Mindy Newell: Wonder Woman? Okay, I’ll Chime In!
- It’s been said before, and I’ll say it again. Gal Gadot is to WW as Christopher Reeve was to Superman. Her portrayal of the Amazon leaves an indelible print upon the character; it’s as if Zeus did indeed exhale, not upon a figure of clay, but upon a two-dimensional comic book form drawn of pen and ink, allowing her to step off the flat page and into the three-dimensional world, granting her life and all the depth and breadth of humanity.
- Chris Pine’s Steve Trevor is not some ineffectual weenie who somehow got through basic training, nor is he some steroid-enhanced muscle-bound moose. Nor is he the male version of a 1950s Lois Lane, mooning after love. Nor is he the callous male hunk in love with his own reflection. And though he opens Diana’s eyes to what is going on “out in the world,” his piercing blue eyes are not the reason she leaves Paradise Island.
- Etta Candy got short shrift, but it’s clear that she’s not some Woo-Wooing sidekick. Yes, she’s a secretary, but she’s no slave; secretaries do get paid, y’know. To even be a working woman in 1918 was pretty daring, and to work in military intelligence means that she’s no slouch when it comes ability. World War I was the start of a new social order in England, as those of you who watched Downton Abbey know, and I’m pretty sure Etta votes Labor and has marched for woman’s suffrage.

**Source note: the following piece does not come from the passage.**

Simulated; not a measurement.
{"formula": "Mo2O4(P2O7)", "space_group": "Pnma", "property": "point defect", "of": {"defect": "interstitial H"}, "method": {"name": "r²SCAN supercell at one k-point, searched from several starting structures in PBEsol, corrected for its size, and set against HSE06's band edges", "program": "VASP 6.6.1, with our DFT code for the band edges and the permittivity, and pydefect 0.10.1 for the correction"}, "notes": ["Charges from +1 to −1 were calculated, in a supercell of 120 atoms whose images lie 12.4 Å apart. There, at one mean-value k-point, away from Γ, VASP relaxed eleven defect structures with PBEsol, and then, with r²SCAN, the best at each charge that the defect held. A relaxation stops, often at its first step in the second functional, once it is predicted to gain under 4 meV more in the first or 8 meV in the second, and that gain is counted. One that runs out of steps may have up to 50 meV left. The size correction (after Kumagai and Oba) uses a static permittivity of 5.9 to 10.5 by axis.", "Only its likeliest places were calculated, so a lower one may have been missed. Only the nearest neighbours are listed, so longer bonds may be left out. In such a compound of Mo, HSE06's gap may be too wide as well as too narrow, and the levels' depths err with it. The edges' error also passes into the formation energies of charged states, and of those with a shallow or localised carrier.", "The remaining notes are on the crystal's structure and ground state.", "A real form can lie above another if it is made at high pressure or temperature. DFT can also misrank two forms, as r²SCAN puts rutile above anatase, and hcp Co above bcc.", "In a wide-gap oxide of Ti, V, Nb, Ta, Mo or W, the gap in r²SCAN is typically 0 to 15% below the measured edge of absorption, by our tests."], "caution": "Some of these results are doubtful; see the notes after them.", "values": {"host_band_gap_eV": 4.22, "stable_charges": [1, 0], "transition_levels": [{"charges": "+1/0", "above_valence_band_eV": 3.25, "below_conduction_band_eV": 0.96}], "formation_energy_with_fermi_level_at_valence_band_top_eV": {"+1": -2.21, "0": 1.05}, "formation_energy_with_fermi_level_in_mid_gap_eV": -0.1, "growth_for_these_energies": {"favours_the_defect": "most", "chemical_potentials_from_elements_at_0_K_eV": {"H": -1.11}, "in_equilibrium_with": ["solid Mo₃O₆(P₂O₇) (structure by analogy)", "solid MoO₂(HPO₄)·H₂O from the Materials Project", "solid Mo₂O₂(PO₄)(P₂O₇) from the Materials Project"]}, "unpaired_electrons": {"+1": 0, "0": 1}, "capture_of_a_carrier": {"charge_before": 0, "captures": "hole", "zero_phonon_line_eV": 3.25, "relaxation_energy_eV": 0.77, "mean_phonon_energy_meV": 111, "huang_rhys_factor": null, "classical_barrier_to_nonradiative_capture_eV": 2.0, "emission_peak_if_radiative_eV": 2.48, "emission_width_at_300_K_eV": 0.7}}, "structure": {"cell": {"a": 12.681, "b": 6.315, "c": 10.621}, "sites": [["Mo", "4c", -0.0005, 0.25, 0.2231], ["Mo", "4c", 0.2498, 0.25, 0.4778], ["P", "4c", 0.0306, 0.25, 0.6883], ["P", "4c", 0.3436, 0.25, 0.9861], ["O", "4c", 0.046, 0.25, 0.0758], ["O", "4c", 0.107, 0.25, 0.5806], ["O", "4c", 0.112, 0.25, 0.3145], ["O", "4c", 0.3299, 0.25, 0.6019], ["O", "4c", 0.3363, 0.25, 0.3516], ["O", "4c", 0.4101, 0.25, 0.1006], ["O", "4c", 0.414, 0.25, 0.8633], ["O", "8d", 0.037, 0.0547, 0.7719], ["O", "8d", 0.2265, 0.5558, 0.4703]], "relaxed_in": "r²SCAN", "starting_structure": "a measured one from the Crystallography Open Database"}, "ground_state": {"method": "r²SCAN", "program": "our DFT code", "energy_above_hull_meV_per_atom": 17, "magnetic_order": "none"}, "notes_on_the_results": {"notes": ["Aligned by the mean electrostatic potential, HSE06's valence-band top lies 0.76 eV below r²SCAN's, and its conduction-band bottom 0.35 eV above r²SCAN's, whose gap is 3.10 eV with the supercell's settings. Unless it is said below, a deep level stays put while those edges move, so its depth changes by that edge's shift.", "At a charge of +1, it has 1 O at 1.01 Å. At a charge of 0, with one unpaired electron and 72% of the atoms' spin on one Mo, it has 1 O at 0.98 Å.", "From H₂ gas at 1000 K and 1 bar, whatever else that would form, H⁺ costs −2.61 eV with the Fermi level at the valence-band top.", "At a charge of 0 the defect can capture a hole from the valence-band top, which frees 3.25 eV. The atoms then move, by 2.5 amu^½ Å in mass-weighted distance, and give 0.77 eV to phonons, so the emission peaks at 2.48 eV. Of that relaxation, 0.27 eV is the correction for the cell's size, mostly for the ions' polarisation beyond it. The motion and its forces are only those within the cell. By the forces that set off that motion, the phonons' mean energy is 111 meV, and so the Huang–Rhys factor is 6.9. That makes the band 0.69 eV wide at half its height in the cold, and 0.70 eV at 300 K. The two states' parabolas cross 2.0 eV up, which is the classical barrier to capture without light. Any error in HSE06's gap passes into these energies. Stiff modes rule the phonons' mean energy, and far softer ones the atoms' motion, so that Huang–Rhys factor can't be trusted. The hole is taken from its band's edge, though by this method it first traps itself in this crystal, by 0.82 eV, which would lower the zero-phonon line by as much. In our tests in GaN, this method's emission peaks were 0.15 to 0.9 eV too low.", "With the Fermi level at the valence-band top, the formation energy is 6.28 eV at a charge of −1. By these runs that charge is never stable, and in a larger cell the defect may not keep it.", "H₂ and O₂ are taken as no richer than at 1000 K and 1 bar, and all else is at 0 K. Steam and hydrogen's other gaseous compounds are counted only as solids at 0 K, so in a crystal that hydrogen reduces easily the true formation energy is higher. With the Fermi level less than 2.21 eV above the valence-band top its energy is below zero, so it would form until it had pushed the Fermi level back.", "The remaining notes are on the crystal's structure and ground state.", "The crystal lies 17 meV per atom above another structure of this formula, one built by analogy with a form of W₂P₂O₁₁, in space group Pnma too but with its atoms arranged differently."], "on_the_method": {"known_error": "This sort of defect wasn't checked systematically, but donors' levels deeper than 0.1 eV were 0.4 eV from measured ones on average, and anion vacancies' 0.6 eV; formation energies were 0.5 eV off for Schottky and Frenkel pairs, nearly all in halides, and a like calculation of neutral oxygen vacancies was 0.8 eV off."}}, "run_times": {"this_property": ["Our DFT code, r²SCAN single point (60 atoms, 12 k-points): 30 s on 4 vCPUs (AMD EPYC).", "Our DFT code, HSE06 single point with band energies (60 atoms, 12 k-points, bands at 2 k-points): 5.6 min on 32 vCPUs (AMD EPYC).", "Our DFT code, r²SCAN single point with band energies (60 atoms, 45 k-points, bands at 4 k-points): 19 s on 16 vCPUs (AMD EPYC).", "Our DFT code, r²SCAN DFPT Γ-point phonons, permittivity and Born charges with their ground state (60 atoms, 12 k-points, further k-points of its own for the field's response): 3.7 min on 16 vCPUs (AMD EPYC).", "pydefect, finite-size charge corrections, 13 runs: 2 to 3 s each on 4 vCPUs (AMD EPYC), summing to 36 s.", "Its runs, timed or not, include those on the perfect crystal, and any on an element, but not those behind its hull of competing phases."]}}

- I loved the portrayal of Themiscrya. Of course I immediately thought of George (Pérez) as I looked upon the architecture and facades of the city; and I also thought of my own work and remembered how, as I wrote, I would picture Diana’s home in my head. (I also thought of Marion Zimmer Bradley’s The Mists of Avalon, another book that also features a mystical island of women.) But it wasn’t just George or my own work or Bradley’s; it was also a callback to my childhood, when I would look at the clouds piling up on the horizon as the sun set, and see castles and waterfalls and NeverNever Land and magic.

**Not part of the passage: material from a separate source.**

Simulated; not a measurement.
{"formula": "GeAtBr", "space_group": "P3m1", "property": "refractive index and optical absorption", "method": {"name": "r²SCAN with spin–orbit coupling, by independent particles, with the shift that would give HSE06's gap without the coupling, and without excitons, local fields or phonons", "program": "dft", "known_error": "In our tests it missed 15 measured gaps of compounds of Tl, Pb or Bi by 0.4 eV on average, mostly too low, and eight refractive indices were 4% too high."}, "notes": ["Each transition is smeared by 0.1 eV, which limits how well an onset is placed.", "Local fields would lower the index and the absorption most for light polarised perpendicular to its layers. In our tests on four layered semiconductors, that index less the one within the layers was 0.2 to 0.6 too high, so a large birefringence may be half the real one, and a small one many times too small or of the wrong sign.", "The remaining notes are on the crystal's structure and ground state.", "Nearly all the compounds of At from which the hull is built are copies of like elements' compounds, so a missing competing phase is likelier than usual.", "Spin–orbit coupling, left out unless a result names it, is strong in At. In our r²SCAN tests it raised four astatides' formation energies by 0.2 eV per At atom, lowered KAtF₄'s by as much, and narrowed the astatides' gaps by up to 0.9 eV.", "The gap in r²SCAN+rVV10 is typically 20 to 30% too narrow, by our tests.", "With spin–orbit coupling a gap in r²SCAN+rVV10 is usually too narrow, so it needn't be nearer the real one than the gap without."], "caution": "Some of these results are doubtful; see the notes after them.", "structure": {"cell": {"a": 4.174, "c": 6.608}, "sites": [["Ge", "1a", 0, 0, 0], ["At", "1b", "1/3", "2/3", 0.2812], ["Br", "1c", "2/3", "1/3", 0.7665]], "relaxed_in": "r²SCAN+rVV10", "starting_structure": "a guess, made by putting other elements into another crystal's structure, with its cell estimated from like compounds, by learned potentials and a fit to DFT's volumes"}, "values": {"refractive_index_at_long_wavelengths": 2.9, "electronic_permittivity": 8.42, "refractive_index_at_589_nm": 3.54, "refractive_index_at_589_nm_by_polarisation": {"across c": 3.75, "along c": 3.09}, "birefringence_at_long_wavelengths": 0.278, "birefringence_at_589_nm": 0.663, "abbe_number": null, "onset_of_direct_absorption_at_1_per_μm_eV": 2.01, "onset_above_band_gap_eV": 0.15, "onset_of_direct_absorption_at_10_per_μm_eV": 2.41, "direct_absorption_at_589_nm_per_μm": 2.2, "efficiency_of_an_ideal_solar_cell_0.5_μm_thick_by_direct_absorption_percent": 21.3}, "ground_state": {"method": "r²SCAN+rVV10", "program": "dft", "energy_above_hull_meV_per_atom": 15, "magnetic_order": "none"}, "notes_on_the_results": {"notes": ["Every transition is moved up by 0.36 eV, which without the coupling would make the least direct gap 2.39 eV, as in HSE06. The coupling narrows r²SCAN's least direct gap by 0.49 eV, to 1.53 eV, which the shift makes 1.90 eV. It narrows r²SCAN's band gap by 0.50 eV, and the same change turns the 2.36 eV in HSE06 into 1.86 eV.", "The absorption at 589 nm is rough: near that height above the edge, a sum on this k-mesh without the coupling is up to 40% off the converged absorption. The absorption that is given below without the coupling is the converged one.", "The polarisations' onsets lie close together: their spread, from where one reaches 1 per μm to where all do, is 0.04 eV.", "Up to 9 eV, the mean ε₂, smoothed by 0.1 eV, has a peak of 13 at 3.9 eV.", "Light of 589 nm lies above the direct gap, so the index there is the real part of a complex one, which we haven't tested and which can change fast with the wavelength. The mean index rises by 0.4800 from 656 to 486 nm, for an Abbe number of 5.3, which doesn't count, since the crystal absorbs at or near those wavelengths.", "Sunlight (AM1.5G) offers 17.9 mA/cm² above the band gap of 1.86 eV, of which a film 500 nm thick on a mirror, with no reflection at its front, absorbs 14.8. With only the radiative loss of a perfect absorber with that gap, a film's efficiency would be 21.3%.", "Without the coupling, by the same functional and shift, absorption would reach 1 per μm at 2.61 eV, which is 0.25 eV above its band gap of 2.36 eV; the spread between polarisations would be 0.28 eV; the index at 589 nm would be 3.13; a film's efficiency would be 10.8%."]}, "run_times": {"this_property": ["r²SCAN single point, 2 runs (3 atoms): 3 s (144 k-points) and 6 s (450 k-points) on 4 vCPUs (AMD EPYC).", "r²SCAN single point with band energies, 5 runs (3 atoms, 144 k-points): from 4 s (bands at 15 k-points) to 9 s (bands at 104 k-points) on 4 vCPUs (AMD EPYC), summing to 31 s.", "HSE06 single point with band energies (3 atoms, 144 k-points, bands at 3 k-points): 20 s on 16 vCPUs (AMD EPYC).", "r²SCAN+SOC single point with band energies (3 atoms, 144 k-points, with a search for the band edges over many further k-points): 63 s on 4 vCPUs (AMD EPYC).", "r²SCAN+SOC single point with independent-particle optics (3 atoms, 243 k-points, 30,375-point k-mesh for the optics, 36 empty bands): 18 min on 16 vCPUs (AMD EPYC).", "r²SCAN single point with independent-particle optics (3 atoms, 243 k-points, 30,375-point k-mesh for the optics, 18 empty bands): 2.2 min on 16 vCPUs (AMD EPYC).", "r²SCAN single point with independent-particle optics (3 atoms, 240 k-points, 18 empty bands, k·p interpolation between the k-points): 56 s on 4 vCPUs (AMD EPYC).", "Together these used 5.7 vCPU-hours."]}}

- The battle against Ares: eh. Not so much. Almost anti-climatic in my book. The battle of the Amazons against the Germans invading Themiscrya? Yes! Yes! Yes!
- Diana’s realization that killing Ares did not stop the war, did not stop the violence and destruction was like watching a child who is told numerous times to stay away from the oven because it’s hot, but still reaches out when Mommy’s not looking to touch it, and…wow, it hurts! I guess, sometimes, you just have to let the kid learn for herself.

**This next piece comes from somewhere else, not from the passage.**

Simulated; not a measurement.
{"formula": "HoCoO3", "space_group": "Pnma", "property": "relaxed structure and ground state", "method": {"name": "r²SCANh", "program": "our DFT code", "in_general": "The crystal is relaxed with density functional theory in our DFT code, a plane-wave PAW code, using r²SCANh, a hybrid of r²SCAN with a tenth of exact exchange, with spin. DFT starts from a learned potential's guess (PET-MAD or PET-OMat) where that lies near the starting structure, and from the starting structure too where the guess goes far. A few collinear magnetic orders are tried wherever a moment survives, and the relaxation keeps the starting symmetry unless such an order lowers it. All this is at 0 K, for perfectly ordered crystals, without zero-point energy, spin–orbit coupling, a Hubbard U or long-range dispersion forces. Here r²SCAN relaxes each crystal first and searches its magnetic orders. r²SCANh then relaxes it again on a coarser k-mesh, and its energy is corrected to the usual mesh by the change that r²SCAN shows between the two. That leaves an error of about 2 meV per atom in an insulator, and up to 20 in a metal. Where both functionals give a crystal no moments and a gap of over 0.15 eV, and r²SCAN shows that the coarser mesh displaces its structure, that is corrected in the same way.", "caveats": ["Holding 4f in the core can leave false steps in formation energy against La and Lu, which keep it in the valence. We haven't measured them in r²SCANh. A frozen 4f shell overstates the lanthanides' contraction. In our r²SCAN tests against measured cells, insulators' volumes were typically 2% too large with Pr or Nd and 1 to 2% too small with Dy to Tm, against 0.5% too large with Y, La or Lu.", "The hcp Co that was compared keeps the crystal's symmetry. In our tests in HSE06, a state of its d orbitals with lower symmetry lay up to 0.11 eV per atom below that, though still above fcc Co.", "If this gap lies between the filled and the empty d levels of Co, a hybrid may overstate it, since in pyrite HSE06 sets such levels over 1 eV farther apart than GW does (Zhang and Jiang, 2021, Front. Chem. 9, 747972).", "Our PAW files hold the 4f electrons of Ho in the core, as those of a trivalent ion, so its 4f moments and levels are left out unless a method treats that shell by name."]}, "notes": ["Ho is calculated as trivalent, with its 4f electrons held in the core, so their moment and levels are left out. Its PAW file is pslibrary's, regenerated by Quantum ESPRESSO 7.5's atomic code with an added f projector that was set by agreement with VASP.", "Holding 4f in the core can leave false steps in formation energy against La and Lu, which keep it in the valence. We haven't measured them in r²SCANh. A frozen 4f shell overstates the lanthanides' contraction. In our r²SCAN tests against measured cells, insulators' volumes were typically 2% too large with Pr or Nd and 1 to 2% too small with Dy to Tm, against 0.5% too large with Y, La or Lu.", "The hcp Co that was compared keeps the crystal's symmetry. In our tests in HSE06, a state of its d orbitals with lower symmetry lay up to 0.11 eV per atom below that, though still above fcc Co."], "structure": {"cell": {"a": 5.379, "b": 7.307, "c": 5.088}, "sites": [["Ho", "4c", 0.0711, 0.25, 0.4809], ["Co", "4a", 0, 0, 0], ["O", "4c", 0.4733, 0.25, 0.5984], ["O", "8d", 0.1994, 0.5496, 0.694]], "relaxed_in": "r²SCANh", "starting_structure": "a measured one from the Crystallography Open Database", "before_relaxation": {"space_group": "Pnma", "cell": {"a": 5.416, "b": 7.375, "c": 5.144}, "sites": [["Ho", "4c", 0.068, 0.25, 0.482], ["Co", "4a", 0, 0, 0], ["O", "4c", 0.4747, 0.25, 0.5957], ["O", "8d", 0.1999, 0.5485, 0.6952]]}}, "values": {"volume_Å3_per_atom": 10.0, "density_g_per_cm3": 9.03, "formation_energy_eV_per_atom": -2.702, "band_gap_eV": 2.5, "least_direct_gap_eV": 2.52, "magnetic_order_without_4f_moments": "none"}, "measured": ["Measured at an unlisted temperature: a = 5.416 Å, b = 7.375 Å and c = 5.144 Å (Alonso et al., Journal of Materials Chemistry 16, 1555, 2006; COD 7221402). The relaxed volume is 2.7% smaller. In the measured cell, the relaxed fractional coordinates put every atom within 0.02 Å of its measured place."], "notes_on_the_results": {"notes": ["Relaxed HoCoO₃: space group Pnma, 20 atoms in the primitive cell, 10.00 Å³ per atom, 9.03 g/cm³", "Neighbours: Ho has 8 O at 2.20 to 2.54 Å [1 more O at 2.99 Å]. Co has 6 O (2 at 1.90 and 4 at 1.93 Å) [CoO₆ octahedron]. O1 has 2 Co at 1.90 Å (148° apart) and 2 Ho at 2.20 and 2.25 Å. O2 has 2 Co at 1.93 Å (148° apart) and 3 Ho (1 at 2.25, 1 at 2.41 and 1 at 2.54 Å). The shortest Ho–Co distance is 2.94 Å, Ho–Ho 3.57 Å and Co–Co 3.65 Å.", "Formation energy: −2.702 eV per atom, from hcp Ho (space group P6_3/mmc, with weak ferromagnetic 5d moments in r²SCANh), ferromagnetic fcc Co (space group Fm-3m; r²SCANh puts this form 136 meV per atom lower than hcp Co) and O₂ molecules.", "Magnetism: no moments. Ho's 4f moment is left out, since its 4f electrons are held in the core. No lower state with moments came from a search in r²SCAN, or from a start with high spins in r²SCANh.", "r²SCAN had relaxed the crystal to 10.08 Å³ per atom.", "Band gap (r²SCANh): 2.50 eV, indirect, from the zone-boundary point k = (0.5, 0, 0.5) to Γ. The least direct gap is 2.52 eV, at Γ. If this gap lies between the filled and the empty d levels of Co, a hybrid may overstate it, since in pyrite HSE06 sets such levels over 1 eV farther apart than GW does (Zhang and Jiang, 2021, Front. Chem. 9, 747972). On this structure r²SCAN's gap is 1.06 eV, and direct. Here k is in the reciprocal axes of the conventional cell."]}, "run_times": {"this_calculation": ["Our DFT code, r²SCAN single point, 7 runs (20 atoms): from 5 s (36 k-points, light settings) to 41 s (54 k-points, spin-polarised) on 4 vCPUs (AMD EPYC), summing to 2.6 min.", "Our DFT code, r²SCAN single point, 6 runs (spin-polarised): from 13 s (20 atoms, 90 k-points, light settings) to 52 s (40 atoms, 48 k-points, light settings) on 16 vCPUs, summing to 2.5 min.", "Our DFT code, r²SCAN relaxation, 5 runs (20 atoms): from 12 s (200 k-points, 5 steps) to 86 s (200 k-points, spin-polarised, 5 steps) on 16 vCPUs (AMD EPYC), summing to 3.2 min.", "Our DFT code, r²SCANh single point, 5 runs (20 atoms, 36 k-points): from 48 s to 13 min (spin-polarised) on 16 vCPUs, summing to 42 min.", "Our DFT code, PBEsol+U single point, 8 runs (20 atoms, 18 k-points, spin-polarised): 9 to 19 s each on 4 vCPUs (AMD EPYC), summing to 2.0 min.", "Our DFT code, PBEsol+U search for the lowest filling of the orbitals, 2 runs (20 atoms, 18 k-points, spin-polarised, light settings): 90 s to 3.2 min each on 4 vCPUs (AMD EPYC).", "Our DFT code, r²SCANh relaxation (20 atoms, 36 k-points, 5 steps): 3.5 min on 16 vCPUs (AMD EPYC).", "Our DFT code, r²SCAN single point with band energies (20 atoms, 54 k-points, bands at 80 k-points): 7 s on 16 vCPUs (AMD EPYC).", "Our DFT code, r²SCAN single point with band energies (20 atoms, 54 k-points, bands at 16 k-points): 9 s on 4 vCPUs (AMD EPYC).", "Our DFT code, r²SCANh single point with band energies (20 atoms, 90 k-points, bands at 3 k-points): 2.2 min on 16 vCPUs (AMD EPYC).", "Together these used 15 vCPU-hours."]}}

- What was with the woman in The Phantom of the Opera mask? No back story, nothing. Who was she? We understand why the Queen gives the poison apple to Snow White; we get why Maleficent put the curse on Sleeping Beauty. I thought that perhaps she was an Amazon who had left Themiscrya because she was “bored now,” or something; but nope. Nada. Unless she shows up in some future sequel – maybe she’s Circe?
- Referencing Mike Gold’s column of July 7: Are you fucking kidding me? Fox News will do and say anything these days as their ratings sink and their Orange Führer sinks even lower.
- Gal Gadot is Israeli and Jewish. (There are Israeli Christians and Muslims, y’know.) Apparently this bothers some people:
Comicbook.com: There IS a Person of Color in the Lead Role
The (Jewish) Forward: ‘Wonder Woman’ Sparks Debate About Jewish Identity
Slate.com: Why So Many People Care Wonder Woman Is Israeli
Do these people know that Jesus Christ was Jewish? Do they realize that the odds of a Middle Eastern man born approximately 2,017 years ago on being blonde and blue-eyed and white are considerably less than the odds of winning the Powerball lottery?
And, sure, Cleopatra looked like Elizabeth Taylor – who converted to Judaism, by the way. Liz, I mean.
Fucking assholes… Welcome to the Age of Trump, people.